Facebook and Forums and Feeds, oh my.
(Upon seeing Lance Fortnow's
Bill Gasarch asked Evan Golub, who does research in Human-Computer Interaction and
educational technologies (though his Ph.D. involved Expander Graphs)
to do a guest post on facebook. This is that post.)
Lance recently wrote wondering how he would use a Facebook page
with his course. I should start by saying that although I have
a Facebook account, I don't really use it - I signed up for it
to look around and to decide whether I wanted to start using it
and haven't decided on "yes" yet.
In thinking about Lance's question, my first question was whether
he would create a Facebook group for his class, or create an actual
user and name it after his class. Depending on what notification
options work on a group -vs- work on a user might guide this decision.
For example, if one of these allows other Facebook users to receive a
notification when the wall is written on, then it might become the
My next thoughts on this relate to Internet-based course management
ideas that could be done via other technologies, but might be
possible using Facebook instead.
So, what could Lance do with a Facebook account/group for his
class that could already be done with forums?
He could provide a way for students in the class to:
...get in touch with each other and find out about each other
outside of the classroom
...from study groups during the semester
...post links to useful resources related to class topics
Next, what could Lance do with a Facebook account/group for his
class that could be already be done with an RSS feed?
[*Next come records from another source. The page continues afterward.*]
Crystal & Symmetry & System & Method & Ionization energy [eV] \\
\hline
high-pressure UO₃ & - & (100) face, film thickness 5.2 Å & HSE06 & 8.69 \\
ordered Cd₀.₆Zn₀.₄S & - & film with its surfaces parallel to the (100) planes, thickness ≈ 8 Å, indexed as {110} in the underlying cubic cell, Te substituted for the outermost S & HSE06 & 5.35 \\
layered perovskite K₂ZnF₄ & - & (001) face, film thickness 13.0 Å & PBEsol & 5.39 \\
Cs₃K₂AuAs₂ & R3̄m & (112̄0) face, film thickness 11.9 Å & N12 & 1.79 \\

He could have a way to let students know when he has:
...posted a new assignment
...posted additional notes
...updated the grades posted online
Assuming that anything that could be done via Facebook could also
be done using forums or feeds or other technologies, why use Facebook
rather than web forums or RSS feeds or other tools at our disposal?
To borrow an idea from
Alexandre Auguste Ledru-Rollin,
one reason might be "because that's where the students are, so if
we want to guide them, that's where we should be".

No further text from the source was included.